SELECTED PASSAGE:
We have produced flow-through ICEO structures using both top-down photolithography for optical microscopy experiments, and track-etched nanoporous polymer membranes for pressure measurements. Unlike traditional micropillar-based ICEO devices, the fabrication of these asymmetrically metallized membranes is a simple process. Nanoporous ICEO structures are fabricated by sputtering gold onto off-the-shelf track-etched nanoporous polycarbonate membranes. The sputtering process coats only the top and side walls of the membrane, breaking the symmetry of the metal coating. Track-etched pores are commercially available at nanoscale diameters (80 nm- 1 micron) which are not achievable using photolithography. Although the track-etched membranes provide nanoscale features for backpressure generation, their random distribution and small size makes it difficult to optically image the flow pattern at individual pores. Therefore, larger and more uniform pores are needed for optical studies. These larger pores were created using SU-8 epoxy-based photoresist and standard cleanroom lithography processes. The membranes were created by first depositing a sacrificial layer of styrene onto a wafer, followed by standard SU-8 lithography and release in toluene. The released SU-8 membranes were transferred to a silicone carrier and metallized by sputtering.

Measurements

Pressure measurements were performed with a MPXV7002DP pressure sensor which outputs a voltage proportional to pressure difference across the membrane. The voltage was collected using LabVIEW and analyzed in MATLAB. The pressure measurement device consisted of two reservoirs connected by a microfluidic channel. Electrical contact was made using platinum wires immersed in the reservoirs. The membrane was placed above one end of the connecting channel. By using an indium tin oxide slide as a transparent electrode and substrate for the microfluidic channel, the membrane could be polarized while tracer particles were observed using inverted fluorescence microscopy. The flow was recorded using an INFINITY3-3ur video camera and analyzed using MATLAB Open PIV.

ACTIVITY:
Please answer these from the passage on flow-through ICEO membranes above:
(a) Which parts of the membrane does the sputtering process coat?
(b) In what solvent were the SU-8 membranes released?
(c) Which video camera recorded the flow?

DATA LISTING:

DFT results

At the WC level, the orthorhombic Ta2Nb3N5 (010) surface [Amm2, No. 38] (7.4 Å film) shows a calculated band-gap energy of 0.00 eV. According to PBE+rVV10L+U, the ε-TiO (10-10) surface (15.6 Å film) has a calculated band-gap energy of 0.00 eV.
Calculated properties

Task: estimate the r2SCAN result for V(In)⁰ in InAlSe3 (R3c, No. 161) (30-atom simulation cell, with respect to the elemental phases) (remark: doubtful: it includes the strain energy of another functional's geometry).
Answer: formation energy 4.58 eV

Q: What does PBE+D3(BJ) give for a freestanding sheet of FeVS2Te2 (Cm, No. 8) (2 monolayers)?
A: The theoretical band gap is 0.00 eV.

Task: estimate the rev-vdW-DF2 result for the (100) surface plane of matlockite-type PbFBr (film thickness 4.1 Å).
Answer: CBM depth below vacuum 3.59 eV

Q: What does r2SCAN+rVV10 give for a neutral H interstitial in In3AsSb2 (P-3m1) (24-atom cell, from the pure elements) (remark: doubtful: it includes the strain energy of another functional's geometry)?
A: The formation energy is 0.74 eV.

Q: What does PET-OMat-S (machine-learned potential) give for a neutral As vacancy in SrAgNiAs2 (I-4m2) (under +2% of biaxial strain in the (001) plane, 25-atom cell, from the pure elements)?
A: The formation energy is 0.31 eV.

Q: What does PBEsol give for Mg(Na) in NaLiTa2O6 (R3, No. 146) (1 out of 4) (remark: doubtful)?
A: The M_tot per cell is 0.172 Bohr magnetons and the largest on-site spin moment is 0.056 Bohr magnetons.

Task: estimate the PBE result for the (001) surface of rock-salt AlAs (Fm-3m) (10.6 Å film).
Answer: surface energy 0.32 J m-2

Q: What does PBE give for the (001) surface plane of cubic dititanium carbide (film thickness 4.3 Å)?
A: The density of electronic states g(E) within roughly 0.2 eV on either side of the Fermi level is 0.623 states/eV per atom.

Task: estimate the LDA result for Sb(In)⁰ in In3Sb (Pm-3m, No. 221) (32-site supercell).
Answer: density of electronic states g(E) within roughly 0.4 eV on either side of the Fermi level 0.477 states/eV per atom

Task: estimate the PBEsol result for As(Si) (site 4 of 5) in ordered Sn0.375Si0.625 (P1, No. 1) (1 out of 20).
Answer: energy of substitution 0.27 eV

Task: estimate the LDA result for As2SSeCl2 (P21/m) (remark: doubtful: it includes the strain energy of another functional's geometry).
Answer: formation energy from the elements -0.51 eV per atom

Task: estimate the r2SCAN result for P(O) (next to 1 Al and 2 Ga) in GaAlO3 (Cc, No. 9) (1 out of 24).
Answer: M_tot per cell 1 Bohr magnetons and largest on-site spin moment 0.363 Bohr magnetons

{"compound": "Co2(AsO4)Cl", "space_group": "P21/m", "method": "r2SCAN+U", "vibrational free energy (50 K) [meV/atom]": 64, "vibrational free energy (100 K) [meV/atom]": 62, "vibrational free energy (200 K) [meV/atom]": 51, "vibrational free energy (298 K) [meV/atom]": 33, "vibrational free energy (600 K) [meV/atom]": -61, "vibrational free energy (1000 K) [meV/atom]": -240}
First-principles data

silanol-terminated SiO2(101) in the α-cristobalite structure, αOH = 4.9 OH/nm² (single silanols only), reaction O-H* + SiMe3(OMe) + NH3 → O-SiMe3* + MeOH + NH3 (first ligand exchange), surface cell area 1.63 nm²; r2SCAN+rVV10 (remark: the saddle covers only a later part of the step); transition-state interatomic distance of the H–N bond made in the reaction: 1.02 angstrom; transition-state interatomic distance of the H–O bond made in the reaction: 1.13 angstrom; transition-state interatomic distance of the Si–O bond made in the reaction: 1.82 angstrom; TS bond length of the N–H bond that is cleaved: 1.38 angstrom; TS bond length of the O–H bond that is cleaved: 3.05 angstrom; TS bond length of the Si–O bond that is cleaved: 1.87 angstrom
hydroxylated m-HfO2(001) with 7.6 bridging OH groups per nm², reaction O-H* + O-Hf(NEtMe)3* → (O)2Hf(NEtMe)2* + HNEtMe (later ligand exchange; following O-H* + Hf(NEtMe)4 → O-Hf(NEtMe)3* + HNEtMe; the grafted Hf is bonded to two O and one OH of the surface), surface cell area 1.06 nm²; r2SCAN+rVV10; transition-state interatomic distance of the H–N bond made in the reaction: 1.53 angstrom; TS bond length of the O–H bond that is cleaved: 1.08 angstrom; TS bond length of the Hf–N bond that is cleaved: 2.18 angstrom; lower bound on ν‡ (imaginary mode, absolute value): 420 cm^-1
β-Si3N4(0001) bearing 6.0 NH2 groups and 6.0 NH groups per nm², reaction N-Hf(NEtMe)3* + N2H4 → N-Hf(NEtMe)2(NHNH2)* + HNEtMe (co-reactant's ligand exchange; following N-H* + Hf(NEtMe)4 → N-Hf(NEtMe)3* + HNEtMe; the grafted Hf is bonded to one NH and one NH2 of the surface), surface cell area 1.50 nm²; r2SCAN+rVV10; transition-state interatomic distance of the H–N bond made in the reaction: 1.30 angstrom; transition-state interatomic distance of the Hf–N bond made in the reaction: 2.37 angstrom; TS bond length of the N–H bond that is cleaved: 1.30 angstrom; TS bond length of the Hf–N bond that is cleaved: 2.28 angstrom; lower bound on ν‡ (imaginary mode, absolute value): 1158 cm^-1
bare TiN(100), reaction SiH3(nBu) → C4H11Si* + H* (by C-H scission, with the H going to the surface's N; SiH3(nBu) = butylsilane), 1.16 nm² cell; r2SCAN+rVV10; dTS(H–N) of the bond formed in the reaction: 1.30 angstrom; dTS(C–H) of the bond cleaved in the reaction: 1.56 angstrom; lower limit on the imaginary-mode wavenumber at the TS: 1394 cm^-1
Computed values

Crystal	Space group	Functional	Remark	Energy of mixing ΔE_mix (reference states: TiPtCu₂ and TiPtCo₂, both in space group P21/m) [meV/atom]
CuCoPtTi	P2₁/m	EAM (force field)	doubtful: the cell and its end members may not have kept one structure	-5.083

Calculated properties

When the (100) surface of Rb4PCl (Pmn21) (8.0 Å film) is calculated with PBEsol, the γ<sub>surf</sub> is 0.21 J/m².
We ran LDA on the (001) face of cubic CsO<sub>4</sub>Cl (F-43m) (film thickness 8.1 Å) (remark: doubtful: it includes the strain energy of another functional's geometry) and found that its γ<sub>surf</sub> is 0.11 J/m².
When the (11-20) face of 15R-ZnS (film thickness 7.6 Å) is calculated with PBEsol+D3(BJ) (remark: doubtful: it includes the strain energy of another functional's geometry), the γ<sub>surf</sub> is 0.76 J/m².
When the (10-10) face of wurtzite CuCl (P6<sub>3</sub>mc) (film thickness 10.0 Å) is calculated with PBE, the γ<sub>surf</sub> is -0.13 J/m².
When the (100) face of orthorhombic Nb<sub>2</sub>CN (Imm2) (film thickness 9.0 Å) is calculated with MACE-MPA-0 (machine-learned potential), the γ<sub>surf</sub> is 2.13 J/m².
When the (10-10) surface of CoPd (R-3m) (5.4 Å film) is calculated with r²SCAN+rVV10 (remark: doubtful: it includes the strain energy of another functional's geometry), the γ<sub>surf</sub> is 2.02 J/m².
We ran PBE on the (111) face of antifluorite Mg<sub>2</sub>Ge (Fm-3m) (film thickness 3.7 Å) and found that its γ<sub>surf</sub> is 0.61 J/m².
When the (100) surface of ZrSnTe (P4/nmm) (6.2 Å film) is calculated with PBEsol (remark: doubtful: it includes the strain energy of another functional's geometry), the γ<sub>surf</sub> is 1.08 J/m².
Ruddlesden-Popper Sr4Ti3O10 with 2 Al for Ti and 1 O vacancy in 2 formula units, lowest arrangement found, stress-free, space group Amm2, the ideal Ruddlesden-Popper cell's axes a ≤ b by LDA (remark: not checked against measurements; its symmetry isn't settled) → lattice constant a 3.802 Å, lattice parameter b 3.802 Å, length of lattice vector c 27.756 Å, V per formula unit 200.61 Å^3, average cation–anion–cation bond angle between linked octahedra 172.3 degrees
periodic stack of TiO2 and GeO2 (110) layers sharing one rutile lattice, 1 and 3 cation planes in turn, stress-free, space group Pmm2, the ideal rutile cell's axes a ≤ b by PBEsol (remark: not checked against measurements) → lattice constant a 4.479 Å, lattice parameter b 4.479 Å, length of lattice vector c 2.892 Å, V per formula unit 29.01 Å^3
DFT results

Zr2Al3 (1 0 0) surface (No. 43), 4.8 Å thick film / N12 / E_vac − EF: 3.62 eV
ZrNbGa (1 0 0) surface (No. 139), 9.6 Å thick film / DFT (r2SCAN) / E_vac − EF: 3.74 eV
Nb2MoCo (Fm-3m), Cr substituting for Nb, 1 in 16 / DFT (PBEsol) / lattice parameter a: 6.217 Å / average distance from the dopant site to its 8 nearest neighbors: 2.664 Å / ΔV_atom/V_atom: -1.067 %
In2Ga2PAs3 (No. 6), neutral P_In center (site 2 of 4), 32-atom supercell, referenced to the pure elements / PET-OMat-S (machine-learned potential) / E_f: 1.80 eV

REPLY TO THE TASK:
(a) Only the top and side walls.
(b) Toluene.
(c) An INFINITY3-3ur video camera.